The International Transport Association (IATA) has announced that passenger growth in Latin America and the Caribbean (LatAm) could reach 385 million within ten years.
If the region’s governments address infrastructure issues, embrace smarter regulation and observe global standards, passenger numbers could reach an all time high.
Passenger numbers in the region were 242 million in 2014, and although the region is home to more than eight percent of the world’s population, it only accounts for 5 percent of global air traffic. Therefore, the LatAm region could increase air traffic by more than 50 percent before the region reached even its minimum potential global share.
"Air transport is the mass transit system of the global economy; it drives economic growth, creates jobs, and facilitates business opportunities. Already, the Latin American and Caribbean region supports 4.9 million jobs and contributes $153 billion to regional GDP, including the benefits of travel and tourism,” said Peter Cerda, IATA’s Regional Vice President.
Both Latin America and the Caribbean are in a good position to make available the social and economic benefits which come along with robust air connectivity, though the region will need to overcome a number of obstacles to achieve them.
It is important for the region’s governments to understand the real value of aviation is global connectivity. Many of the countries in the region view airlines as providers of luxury services, and tax such services accordingly, placing a burden on the industry in this region.
Panama and Barbados are the only countries in the region to rank among the best 35 countries in the world for the quality of their air transport infrastructure.
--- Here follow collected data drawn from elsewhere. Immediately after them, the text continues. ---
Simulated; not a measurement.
{"formula": "CsHI", "space_group": "Immm", "property": "refractive index and optical absorption", "method": {"name": "r²SCAN+rVV10 by independent particles, moved to HSE06's gap, without excitons, local fields, phonons or spin–orbit coupling", "program": "dft", "known_error": "In our tests on 54 crystals with direct gaps over 1.2 eV, it missed the refractive index measured below the gap by 3% on average, while Abbe numbers were about a quarter too high, and absorption near the edge was often only half the measured."}, "notes": ["If p, d or f levels of I form a band edge, spin–orbit coupling mixes them, which can shrink the spread between polarisations.", "The onsets rest on HSE06's gap, which is too narrow in such halides, and leave out excitons, which lower a real edge and so take back part of that error. In our tests on five, that gap lay from 1.5 eV under the measured edge of absorption to 0.3 above it.", "The remaining notes are on the crystal's structure and ground state.", "The gap in r²SCAN+rVV10 is typically 20 to 30% too narrow, by our tests.", "With spin–orbit coupling a gap in r²SCAN+rVV10 is usually too narrow, so it needn't be nearer the real one than the gap without."], "caution": "Some of these results are doubtful; see the notes after them.", "structure": {"cell": {"a": 5.229, "b": 5.495, "c": 17.496}, "sites": [["Cs", "4i", 0, 0, 0.3591], ["H", "4g", 0, 0.4317, 0], ["I", "4i", 0, 0, 0.143]], "relaxed_in": "r²SCAN+rVV10", "starting_structure": "a calculated one from the Alexandria database"}, "values": {"refractive_index_at_long_wavelengths": 1.66, "electronic_permittivity": 2.75, "refractive_index_at_589_nm": 1.69, "refractive_index_at_589_nm_by_polarisation": {"along a": 1.69, "along b": 1.71, "along c": 1.68}, "birefringence_at_long_wavelengths": 0.031, "birefringence_at_589_nm": 0.032, "abbe_number": 27, "onset_of_direct_absorption_at_1_per_μm_eV": 5.14, "onset_above_band_gap_eV": 0.05, "onset_of_direct_absorption_at_10_per_μm_eV": 5.41, "direct_absorption_at_589_nm_per_μm": 0, "efficiency_of_an_ideal_solar_cell_0.5_μm_thick_by_direct_absorption_percent": 0.0}, "ground_state": {"method": "r²SCAN+rVV10", "program": "dft", "energy_above_hull_meV_per_atom": 76, "magnetic_order": "none"}, "notes_on_the_results": {"notes": ["Every transition is moved up by 0.57 eV, which makes the least direct gap 5.14 eV, as in HSE06. The band gap in HSE06 is 5.10 eV, and without phonons nothing is absorbed between the two.", "The transition across r²SCAN+rVV10's least direct gap, at Γ, is allowed: its Kane energy 2|p|²/m is 2.51 eV, as a mean over polarisations (7.5 along a, 0.00 along b and 0.02 along c). That is summed over the 2 transitions within about 0.03 eV of the lowest. Another strong transition lies only 0.05 eV higher, and isn't counted.", "Some polarisation reaches 1 per μm at 5.14 eV, and at 5.23 eV all of them do, a spread of 0.09 eV. By axis, it is first reached at 5.14 eV along a, 5.23 eV along b and 5.16 eV along c.", "Up to 12 eV, the mean ε₂, smoothed by 0.1 eV, has peaks of 3.3 at 6.9 eV and 4.0 at 8.2 eV.", "Spin–orbit coupling, which is left out, narrows the least direct gap by 0.32 eV, and may move the onsets by as much.", "The remaining notes are on the crystal's structure and ground state.", "The crystal's strongest bonds, judged by their lengths, formed layers before its relaxation, and now form a three-dimensional network."]}, "run_times": {"this_property": ["HSE06 single point with band energies (6 atoms, 32 k-points, bands at 3 k-points): 11 s on 16 vCPUs (Intel Xeon).", "r²SCAN+rVV10 single point with independent-particle optics (6 atoms, 64 k-points, 70 bands, k·p interpolation between the k-points): 74 s on 4 vCPUs (Intel Xeon).", "r²SCAN+rVV10 single point with independent-particle optics (6 atoms, 64 k-points, 1 k-point for the optics, 23 empty bands): 38 s on 4 vCPUs (Intel Xeon).", "Together these used 10 vCPU-minutes."]}}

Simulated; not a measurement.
{"formula": "Ni5Pt4", "space_group": "I4/mmm", "property": "magnetic moments under pressure", "method": {"name": "r²SCAN, from cells of slightly less and more volume with the shape and atoms relaxed, at 0 K", "program": "dft", "known_error": "In our tests of r²SCAN on three strongly magnetic metals, the net moment's fall with pressure was within 12% of the measured one in two of them, but three times too small in YFe₂, and in 29 crystals whose d ln m/d ln V was 1 or more, another meta-GGA found no magnetic order in half, and typically differed by a factor of two in the rest."}, "notes": ["The values leave out spin–orbit coupling.", "The remaining notes are on the crystal's structure and ground state.", "r²SCAN can give a metal moments that are too large, or that the real one lacks, and can choose the wrong order."], "caution": "Some of these results are doubtful; see the notes after them.", "values": {"log_moment_slope_with_log_volume": 0.87, "hydrostatic_bulk_modulus_GPa": 232}, "structure": {"cell": {"a": 7.851, "c": 3.755}, "sites": [["Ni", "2a", 0, 0, 0], ["Ni", "8h", 0.3383, 0.3383, 0], ["Pt", "8i", 0.3196, 0, 0]], "relaxed_in": "r²SCAN", "starting_structure": "a calculated one from the Alexandria database"}, "ground_state": {"method": "r²SCAN", "program": "dft", "energy_above_hull_meV_per_atom": 24, "magnetic_order": "ferromagnetic"}, "notes_on_the_results": {"notes": ["With 2% less and more volume (steps of 0.02 in ln V), and the shape and atoms relaxed, in the same magnetic order, the pressure changes by +4.87 and −4.40 GPa, which is a bulk modulus of 232 GPa. Each 1% of volume changes a by 0.36% and c by 0.28%.", "The integral of the spin density's size, which is 0.75 μB per atom, changes by −1.85% when squeezed and by +1.65% when stretched, so d ln m/d ln V is 0.87. The net moment changes by −0.098 and +0.085 μB per formula unit.", "Its elastic constants didn't settle whether the structure is mechanically stable, and these results are for it with its symmetry kept."]}, "run_times": {"this_property": ["r²SCAN relaxation in a fixed cell, 5 runs (9 atoms, 1,029 k-points, spin-polarised): from 20 s (1 step) to 32 s (4 steps) on 16 vCPUs (AMD EPYC), summing to 2.2 min."]}}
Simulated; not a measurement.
{"formula": "CuMgInTe3", "space_group": "Cm", "property": "surface energy and band edges", "of": {"face": "(0 0 1)", "terminations": ["Te, with Mg at 0.68 Å beneath it as cut", "Cu, with Te at 0.49 Å beneath it as cut"]}, "method": {"name": "r²SCAN+rVV10 on a slab", "program": "dft"}, "notes": ["The cut breaks 6.1 Cu–Te (2.57 Å) and 3.1 Mg–Te (2.82 Å) bonds per nm², for the two new faces together.", "The slab's two sides differ, so its energy and stress are their means, and any pair of numbers is in the order of the terminations.", "The slab is bare and stoichiometric. A learned potential (PET-OMat) chose its cut.", "The values leave out spin–orbit coupling.", "The remaining notes are on the crystal's structure and ground state.", "r²SCAN+rVV10 puts Cu's and Ag's filled d levels too high, so such a compound's gap is typically 0.6 to 1.1 eV too narrow, and can close.", "With spin–orbit coupling a gap in r²SCAN+rVV10 is usually too narrow, so it needn't be nearer the real one than the gap without."], "caution": "Some of these results are doubtful; see the notes after them.", "values": {"mean_surface_energy_J_per_m2": null, "ionisation_energy_eV": null, "electron_affinity_eV": null}, "structure": {"cell": {"a": 14.748, "b": 4.443, "c": 6.277, "beta": 115.18}, "sites": [["Cu", "2a", 0, 0, 0], ["Mg", "2a", 0.3384, 0, 0.3245], ["In", "2a", 0.6631, 0, 0.6373], ["Te", "2a", 0.1572, 0, 0.9131], ["Te", "2a", 0.4985, 0, 0.2042], ["Te", "2a", 0.8448, 0, 0.5957]], "relaxed_in": "r²SCAN+rVV10", "starting_structure": "a calculated one, made by putting other elements into a structure from the Materials Project or the Crystallography Open Database and relaxing it with the learned potential PET-OMat", "slab": {"atoms": 24, "thickness_A": 22.7, "surface_cell": {"a": 4.44, "b": 7.7, "gamma": 73.2}}}, "ground_state": {"method": "r²SCAN+rVV10", "program": "dft", "energy_above_hull_meV_per_atom": 27, "magnetic_order": "none"}, "notes_on_the_results": {"notes": ["As cut, the slab has an electric field inside, from a polar cut or from charge that passes between its sides, and it wasn't relaxed. Another termination of this face needn't have one. Such a field tilts a slab's levels, and makes its energy depend on its thickness. So its figures are unreliable, and none is given as a value."], "on_the_method": {"known_error": "None applies, since it gives no value."}}, "run_times": {"this_property": ["The learned potential PET-OMat, first guess at the structure, which DFT may not use (6 atoms): 10 s on 4 vCPUs (AMD EPYC).", "The learned potential PET-OMat, screening and relaxations of candidate slabs, 5 runs (at most 128 atoms): from 32 s (1 face) to 5.6 min (15 faces) on 16 vCPUs (AMD EPYC), summing to 9.0 min.", "r²SCAN+rVV10 relaxation in a fixed cell (30 atoms, 8 k-points, cell with vacuum, 5 steps): 4.3 min on 4 vCPUs (Intel Xeon).", "r²SCAN+rVV10 relaxation in a fixed cell (48 atoms, 8 k-points, cell with vacuum, 6 steps): 2.0 min on 16 vCPUs (AMD EPYC).", "r²SCAN+rVV10 single point, 6 runs: from 25 s (6 atoms, 168 k-points) to 3.6 min (6 atoms, 1,170 k-points) on 4 vCPUs, summing to 6.8 min.", "r²SCAN+rVV10 single point, 24 runs: from 13 s (12 atoms, 96 k-points) to 7.0 min (72 atoms, 40 k-points, cell with vacuum) on 16 vCPUs (AMD EPYC), summing to 41 min.", "r²SCAN+rVV10 single point with band energies (48 atoms, 15 k-points, bands at 17 k-points, cell with vacuum): 2.6 min on 16 vCPUs (AMD EPYC).", "r²SCAN+rVV10 single point with band energies, 2 runs (6 atoms, bands at 1 k-point): 10 s (72 k-points) and 13 s (135 k-points) on 4 vCPUs (AMD EPYC).", "HSE06 single point with band energies (6 atoms, 72 k-points, bands at 3 k-points): 27 s on 16 vCPUs (Intel Xeon).", "HSE06 single point (30 atoms, 6 k-points, cell with vacuum): 23 min on 16 vCPUs (AMD EPYC).", "Together these used 22 vCPU-hours.", "These runs were for 8 cuts of its faces together."]}}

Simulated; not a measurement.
{"formula": "ErPdSb", "space_group": "F-43m", "property": "effective masses", "method": {"name": "r²SCAN without spin–orbit coupling or phonons, as the bare bands' conductivity masses, averaged over each edge's carriers at 300 K", "program": "Our DFT code and BoltzTraP2 26.3.1", "known_error": "We have no test with 4f electrons in the core, and in our tests against HSE06 with spin–orbit coupling, r²SCAN's mean masses were 8% off for the electrons of 12 semiconductors and 13% off for the holes of nine, which were mostly too light."}, "notes": ["The distance to the next band is the least at one k-point, among the states within 0.1 eV of the edge.", "Spin–orbit coupling on its heavy atoms can change the masses markedly.", "Real 4f levels, which are left out, can lie within the gap, and then take the place of a band edge.", "Spin–orbit coupling splits a degenerate valence top, and in our tests on nine cubic crystals made the holes' density-of-states mass 1.8 times lighter.", "The remaining notes are on the crystal's structure and ground state.", "Er is calculated as trivalent, with its 4f electrons held in the core, so their moment and levels are left out. Its PAW file is pslibrary's, regenerated with an added f projector that was set by agreement with VASP.", "The ground state's values with spin–orbit coupling are our DFT code's without it, plus the changes that VASP finds in r²SCAN, since our DFT code can't add it with our PAW files that hold 4f electrons in the core."], "caution": "The crystal's structure or ground state is in some doubt; see the notes after the results.", "structure": {"cell": {"a": 6.518}, "sites": [["Er", "4a", 0, 0, 0], ["Pd", "4c", 0.25, 0.25, 0.25], ["Sb", "4b", 0.5, 0.5, 0.5]], "relaxed_in": "r²SCAN", "starting_structure": "a calculated one from the Materials Project"}, "values": {"electron_mass_mₑ": 0.54, "electron_density_of_states_mass_mₑ": 2.4, "effective_density_of_conduction_states_at_300_K_per_cm3": 9.6e+19, "conduction_bottom_at": "X", "distance_to_the_next_conduction_band_eV": 1.84, "hole_mass_mₑ": 0.2, "hole_density_of_states_mass_mₑ": 0.61, "effective_density_of_valence_states_at_300_K_per_cm3": 1.2e+19, "valence_top_at": "Γ", "distance_to_the_next_valence_band_eV": 0.0}, "ground_state": {"method": "r²SCAN", "program": "our DFT code", "energy_above_hull_meV_per_atom": 0, "magnetic_order_without_4f_moments": "none"}, "notes_on_the_results": {"notes": ["Three bands meet at the valence top.", "The remaining notes are on the crystal's structure and ground state.", "Without spin–orbit coupling, a narrow gap in r²SCAN of a compound of Sb, Te, Hg or Tl can be too wide as well as too narrow."]}, "run_times": {"this_property": ["Our DFT code, r²SCAN single point with band energies, 7 runs (3 atoms, 7×7×7 k-mesh): from 5 s (bands at 1 k-point) to 12 s (bands at 320 k-points) on 4 vCPUs (AMD EPYC), summing to 62 s.", "BoltzTraP2, band interpolation and Boltzmann transport (3 atoms, 4 bands, 536 irreducible k-points): 29 s on 4 vCPUs (Intel Xeon).", "Together these used 6.1 vCPU-minutes."]}}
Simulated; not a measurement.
{"formula": "TiNb5Ir2", "space_group": "P-4m2", "property": "surface energy and work function", "of": {"face": "(1 0 0)", "terminations": ["TiNbIr, with Nb at 1.28 Å beneath it as cut", "Nb, with Nb2Ir at 1.29 Å beneath it as cut"]}, "method": {"name": "r²SCAN on a slab", "program": "dft", "known_error": "In our r²SCAN tests, work functions were 0.2 eV too low on average and up to 0.7 (37 faces of 16 crystals), and five elements' mean surface energies within 21% of measurement; compounds' are untested."}, "notes": ["The surface stress is rough: in our test on one face of a metal, it went from 0.8 to 1.9 N/m with the mesh and the thickness.", "The cut breaks 19.1 Nb–Ir (2.84 to 2.87 Å), 19.1 Nb–Nb (2.56 to 3.14 Å), 15.3 Ti–Nb (3.13 Å) and 3.8 Ti–Ir (2.87 Å) bonds per nm², for the two new faces together.", "The slab's two sides differ, so its energy and stress are their means, and any pair of numbers is in the order of the terminations.", "The slab is bare and stoichiometric. A learned potential (PET-OMat) chose its cut and starting positions, from which r²SCAN relaxed it, with its middle held. A reconstruction may have been missed, and no other thickness was tried.", "The values leave out spin–orbit coupling."], "values": {"mean_surface_energy_J_per_m2": 2.72, "work_function_eV": [4.34, 3.79], "mean_tensile_surface_stress_averaged_over_directions_N_per_m": 3.1, "outer_atoms_move_out_from_slab_middle_A": [{"Ti": -0.16, "Nb": -0.09, "Ir": -0.24}, {"Nb": -0.13}]}, "structure": {"cell": {"a": 5.129, "c": 5.108}, "sites": [["Ti", "1a", 0, 0, 0], ["Nb", "1d", 0, 0, 0.5], ["Nb", "4k", 0.2494, 0.5, 0.2464], ["Ir", "2g", 0, 0.5, 0.7494]], "relaxed_in": "r²SCAN", "starting_structure": "a calculated one from the Open Quantum Materials Database", "slab": {"atoms": 24, "thickness_A": 15.4, "surface_cell": {"a": 5.11, "b": 5.13, "gamma": 90.0}}}, "ground_state": {"method": "r²SCAN", "program": "dft", "energy_above_hull_meV_per_atom": 0, "magnetic_order": "none"}, "notes_on_the_results": {"notes": ["Another cut of this face gives 2.72 J/m², as the mean of its two sides."]}, "run_times": {"this_property": ["The learned potential PET-OMat, first guess at the structure, which DFT may not use (8 atoms): 11 s on 4 vCPUs (AMD EPYC).", "The learned potential PET-OMat, screening and relaxations of candidate slabs, 3 runs (at most 112 atoms): from 40 s (1 face) to 2.3 min (12 faces) on 16 vCPUs, summing to 3.7 min.", "r²SCAN relaxation in a fixed cell, 6 runs (cell with vacuum): from 43 s (48 atoms, 25 k-points, 6 steps) to 4.6 min (48 atoms, 24 k-points, 7 steps) on 16 vCPUs, summing to 12 min.", "r²SCAN single point, 8 runs: from 35 s (16 atoms, 832 k-points) to 2.6 min (24 atoms, 88 k-points, cell with vacuum) on 16 vCPUs, summing to 12 min.", "r²SCAN single point, 3 runs (8 atoms): from 37 s (1,573 k-points) to 60 s (1,584 k-points) on 4 vCPUs, summing to 2.6 min.", "Together these used 7.7 vCPU-hours.", "These runs were for 6 cuts of its faces together."]}}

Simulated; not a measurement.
{"formula": "RbNa2SbCl6", "space_group": "R3", "property": "refractive index and optical absorption", "method": {"name": "r²SCAN+rVV10 by independent particles, moved to HSE06's gap, without excitons, local fields, phonons or spin–orbit coupling", "program": "dft", "known_error": "In our tests on 54 crystals with direct gaps over 1.2 eV, it missed the refractive index measured below the gap by 3% on average, while Abbe numbers were about a quarter too high, and absorption near the edge was often only half the measured."}, "notes": ["The onsets rest on HSE06's gap, which is too narrow in such halides, and leave out excitons, which lower a real edge and so take back part of that error. In our tests on five, that gap lay from 1.5 eV under the measured edge of absorption to 0.3 above it.", "Coordinates of k are in the reciprocal axes of the conventional cell.", "The remaining notes are on the crystal's structure and ground state.", "The gap of a halide in r²SCAN+rVV10 is typically 25 to 35% too narrow, by our tests.", "With spin–orbit coupling a gap in r²SCAN+rVV10 is usually too narrow, so it needn't be nearer the real one than the gap without."], "caution": "Some of these results are doubtful; see the notes after them.", "structure": {"cell": {"a": 7.173, "c": 18.976}, "sites": [["Rb", "3a", 0, 0, 0], ["Na", "3a", 0, 0, 0.2056], ["Na", "3a", 0, 0, 0.7286], ["Sb", "3a", 0, 0, 0.5305], ["Cl", "9b", -0.0032, 0.325, 0.1278], ["Cl", "9b", 0.1028, 0.7429, 0.2855]], "relaxed_in": "r²SCAN+rVV10", "starting_structure": "a calculated one from the Alexandria database"}, "values": {"refractive_index_at_long_wavelengths": 1.81, "electronic_permittivity": 3.28, "refractive_index_at_589_nm": 1.87, "refractive_index_at_589_nm_by_polarisation": {"across c": 1.88, "along c": 1.85}, "birefringence_at_long_wavelengths": 0.019, "birefringence_at_589_nm": 0.025, "abbe_number": 19, "onset_of_direct_absorption_at_1_per_μm_eV": 4.55, "onset_above_band_gap_eV": 0.06, "onset_of_direct_absorption_at_10_per_μm_eV": 4.62, "direct_absorption_at_589_nm_per_μm": 0, "efficiency_of_an_ideal_solar_cell_0.5_μm_thick_by_direct_absorption_percent": 0.0}, "ground_state": {"method": "r²SCAN+rVV10", "program": "dft", "energy_above_hull_meV_per_atom": 42, "magnetic_order": "none"}, "notes_on_the_results": {"notes": ["Every transition is moved up by 0.60 eV, which makes the least direct gap 4.55 eV, as in HSE06. The band gap in HSE06 is 4.49 eV, and without phonons nothing is absorbed between the two.", "The transition across r²SCAN+rVV10's least direct gap, at the zone-boundary point k = (0, 0, 1.5), is allowed: its Kane energy 2|p|²/m is 1.06 eV, as a mean over polarisations (0.00 across c and 3.2 along c).", "The polarisations' onsets lie close together: their spread, from where one reaches 1 per μm to where all do, is 0.04 eV.", "Up to 12 eV, the mean ε₂, smoothed by 0.1 eV, has peaks of 8.3 at 4.8 eV, 7.3 at 6.7 eV, 2.2 at 8.5 eV and 3.5 at 10.7 eV.", "Spin–orbit coupling, which is left out, narrows the least direct gap by 0.21 eV, and may move the onsets by as much."]}, "run_times": {"this_property": ["HSE06 single point with band energies (10 atoms, 25 k-points, bands at 6 k-points): 37 s on 16 vCPUs (Intel Xeon).", "r²SCAN+rVV10 single point with independent-particle optics (10 atoms, 4×4×4 k-mesh, 93 bands, k·p interpolation between the k-points): 55 s on 4 vCPUs (Intel Xeon).", "r²SCAN+rVV10 single point with independent-particle optics (10 atoms, 4×4×4 k-mesh, 1 k-point for the optics, 25 empty bands): 65 s on 4 vCPUs (Intel Xeon).", "Together these used 18 vCPU-minutes."]}}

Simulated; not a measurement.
{"formula": "C12H18BrN4O3Re", "space_group": "P-1", "property": "band gap", "method": {"name": "HSE06, without phonons or spin–orbit coupling, but for the values that name the coupling", "program": "dft", "known_error": "In our tests on crystals of molecules or rare-gas atoms, HSE06's gap was 2 to 4.6 eV narrower than our G₀W₀'s and 3.8 narrower than one measured band gap, though 0.3 above one edge of absorption."}, "notes": ["HSE06's band edges were sought on its k-mesh, at points where the ground state's bands lie at or near their edges, and where its own levels pointed to a narrower gap. So a place that symmetry doesn't fix is usually taken from those bands, and is only rough.", "The change that spin–orbit coupling makes to the gap is from HSE06 made self-consistent with it.", "Coordinates of k are in the reciprocal axes of the conventional cell."], "structure": {"cell": {"a": 8.543, "b": 9.008, "c": 10.378, "alpha": 90.13, "beta": 84.39, "gamma": 75.09}, "sites": [["N", "2i", 0.1101, 0.202, 0.1376], ["N", "2i", 0.3212, 0.954, 0.2942], ["N", "2i", 0.3621, 0.3463, 0.1468], ["N", "2i", 0.3626, 0.0882, 0.3166], ["H", "2i", -0.0124, 0.2528, 0.136], ["H", "2i", 0.0148, 0.014, 0.1032], ["H", "2i", 0.0691, 1.0072, 0.3383], ["H", "2i", 0.1233, 0.3711, 0.0008], ["H", "2i", 0.1572, 0.8357, 0.2487], ["H", "2i", 0.1773, 0.1828, 0.9334], ["H", "2i", 0.2254, 0.9787, 0.0589], ["H", "2i", 0.3234, 0.8073, 0.7251], ["H", "2i", 0.2979, 0.1798, 0.6648], ["H", "2i", 0.3266, 0.456, 0.1137], ["H", "2i", 0.2867, 0.8977, 0.5766], ["H", "2i", 0.3789, 0.6612, 0.1904], ["H", "2i", 0.4245, 0.2807, 0.9483], ["H", "2i", 0.4301, 0.1272, 0.0559], ["H", "2i", 0.4802, 0.3338, 0.1654], ["H", "2i", 0.4561, 0.7391, 0.5843], ["H", "2i", 0.4395, 0.4069, 0.7343], ["H", "2i", 0.3695, 0.6366, 0.3601], ["Re", "2i", 0.1849, 0.3116, 0.3083], ["C", "2i", 0.0369, 0.5049, 0.2808], ["C", "2i", 0.0272, 0.263, 0.432], ["C", "2i", 0.1274, 0.0335, 0.1328], ["C", "2i", 0.1608, 0.955, 0.2595], ["C", "2i", 0.1882, 0.2523, 0.0169], ["C", "2i", 0.2605, 0.4058, 0.4458], ["C", "2i", 0.3631, 0.2439, 0.0345], ["C", "2i", 0.3826, 0.8426, 0.6361], ["C", "2i", 0.4197, 0.1127, 0.6761], ["C", "2i", 0.4392, 0.6714, 0.2771], ["C", "2i", 0.4506, 0.8309, 0.2971], ["C", "2i", 0.4785, 0.9529, 0.6642], ["O", "2i", 0.0682, 0.7692, 0.4933], ["O", "2i", 0.0506, 0.3769, 0.736], ["O", "2i", 0.3026, 0.4649, 0.5304], ["Br", "2i", 0.2498, 0.6591, 0.9552]], "relaxed_in": "r²SCAN+rVV10", "starting_structure": "a measured one from the Crystallography Open Database"}, "values": {"band_gap_eV": 4.84, "gap_type": "indirect, but nearly direct", "valence_top_at": "near k = (−0.04, 0.3, 0.16)", "conduction_bottom_at": "near k = (0.39, 0.22, 0.16)", "least_direct_gap_eV": 4.86, "least_direct_gap_at": "near k = (0.39, 0.22, 0.16)", "band_gap_with_spin_orbit_eV": 4.75, "least_direct_gap_with_spin_orbit_eV": 4.76}, "ground_state": {"method": "r²SCAN+rVV10", "program": "dft", "energy_above_hull_meV_per_atom": 156, "band_gap_eV": 4.02, "band_gap_with_spin_orbit_eV": 3.95, "magnetic_order": "none"}, "notes_on_the_results": {"notes": ["The remaining notes are on the crystal's structure and ground state.", "Its volume ends 5% smaller than in the measured structure from which it began. The calculation leaves out thermal and zero-point expansion."]}, "run_times": {"this_property": ["HSE06 single point with band energies, 2 runs (78 atoms, 8 k-points): 41 s (bands at 2 k-points) and 44 s (bands at 6 k-points) on 32 vCPUs (Intel Xeon).", "HSE06+SOC single point with band energies (78 atoms, 8 k-points, bands at 2 k-points): 4.5 min on 32 vCPUs (Intel Xeon).", "Together these used 3.2 vCPU-hours."]}}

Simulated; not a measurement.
{"formula": "La3RuSi3", "space_group": "C2/m", "property": "Mössbauer parameters", "of": {"nucleus": "99Ru"}, "method": {"name": "r²SCAN", "program": "dft", "known_error": "In our tests its isomer shifts missed 11 measured ones by 0.06 mm/s on average, of a range of 1.9."}, "notes": ["The parameters are for atoms at rest. Velocities are for the γ ray of 89.4 keV. The coupling is eQVzz, for the excited level's tabulated quadrupole moment Q of +231 mb (Stone, IAEA, INDC(NDS)-0833, 2021).", "The hyperfine field rests on the calculated magnetic order, leaves out its orbital and dipolar parts, which can be as large, and isn't given as a value. In our tests on two oxides, with parallel spins, it was 0.9 and 2.9 times the measured one.", "The isomer shift is against Ru metal, from the density at the nucleus by a straight line that is fitted to the measured shifts of 11 sites. Four of those are complex ions, which we calculated in salts of our own choice. We haven't compared this nucleus's calculated couplings with measured ones.", "The gradients are those of the magnetic state, whose order, uneven filling of the orbitals or slight distortion can give a site a gradient or an asymmetry that the structure's symmetry forbids.", "The remaining notes are on the crystal's structure and ground state.", "r²SCAN can give a metal moments that are too large, or that the real one lacks, and can choose the wrong order."], "caution": "The crystal's structure or ground state is in some doubt; see the notes after the results.", "structure": {"cell": {"a": 11.555, "b": 4.371, "c": 14.252, "beta": 112.45}, "sites": [["La", "4i", 0.0218, 0, 0.3789], ["La", "4i", 0.104, 0, 0.9202], ["La", "4i", 0.2494, 0, 0.2256], ["Ru", "4i", 0.2598, 0, 0.5836], ["Si", "4i", 0.3369, 0, 0.4516], ["Si", "4i", 0.4013, 0, 0.9245], ["Si", "4i", 0.434, 0, 0.7572]], "relaxed_in": "r²SCAN", "starting_structure": "a calculated one from the Alexandria database"}, "values": {"sites": {"Ru": {"isomer_shift_mm_per_s": -0.31, "quadrupole_coupling_mm_per_s": -0.28, "Vzz_1e21_V_per_m2": -3.59, "asymmetry": 0.63, "Vzz_axis": "at 83° to its shortest bond (to Si)", "contact_hyperfine_field_T": null}}}, "ground_state": {"method": "r²SCAN", "program": "dft", "energy_above_hull_meV_per_atom": 44, "magnetic_order": "antiferromagnetic", "kind_of_order_is_decided_in_this_method": false}, "notes_on_the_results": {"notes": ["At Ru the calculation gives a contact hyperfine field of size 0.6 T.", "By Löwdin's projections, Ru's d orbitals hold 7.46 electrons, and dxy + dx²−y² − (dxz + dyz)/2 − dz² is −0.15, with z along the axis of Vzz. These counts move charge from anions to cations, so they compare only between sites with like neighbours, and to about 0.03 electron. A positive imbalance makes Vzz more positive, but uneven p orbitals, which aren't counted, often outweigh it.", "The remaining notes are on the crystal's structure and ground state.", "The magnetic order is undecided, since the lowest states are too close to rank with confidence."]}, "run_times": {"this_property": ["r²SCAN single point with electric field gradients, 2 runs (28 atoms, spin-polarised): 73 s (80 k-points) and 96 s (144 k-points) on 16 vCPUs (AMD EPYC).", "r²SCAN single point (28 atoms, 144 k-points, spin-polarised): 2.0 min on 16 vCPUs (AMD EPYC).", "Together these used 78 vCPU-minutes."]}}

Brazil ranked 131, Colombia 105 and Mexico 64, although the future of Mexico City Airport is an excellent opportunity to create a world-class hub.
Mexico’s Ministry of Communications and IATA have recently signed a Memorandum of Understanding (MOU) in which IATA will provide technical and operational assistance for the design and construction of Mexico City’s new airport.
IATA will also provide technical and professional advice for the current Mexico City airport to enable it to continue operating efficiently until the new facility is completed.
"The MOU will allow the Mexican government to understand and adopt global best practices in the design of large-scale hub airports, just what we are looking to achieve with the new Mexico City airport. Additionally, IATA’s experience analyzing the management of slots will improve the process and align it with global best practices and be very helpful ahead of the increased air traffic in the country," said Gilberto López Meyer, Director General of Mexico’s General Directorate of Civil Aviation.
Under the new MOU, IATA will continue to ensure that slots at Mexico City Airport are optimised to maximise capacity so that the greatest economic and social benefits can be derived from the airport’s limited capabilities.
"IATA is pleased to be working with the Mexican authorities from the early stages on one of the region’s most significant air transport infrastructure projects. By working together we can ensure that the right decisions are made,” added Tony Tyler, IATA’s Director General and CEO.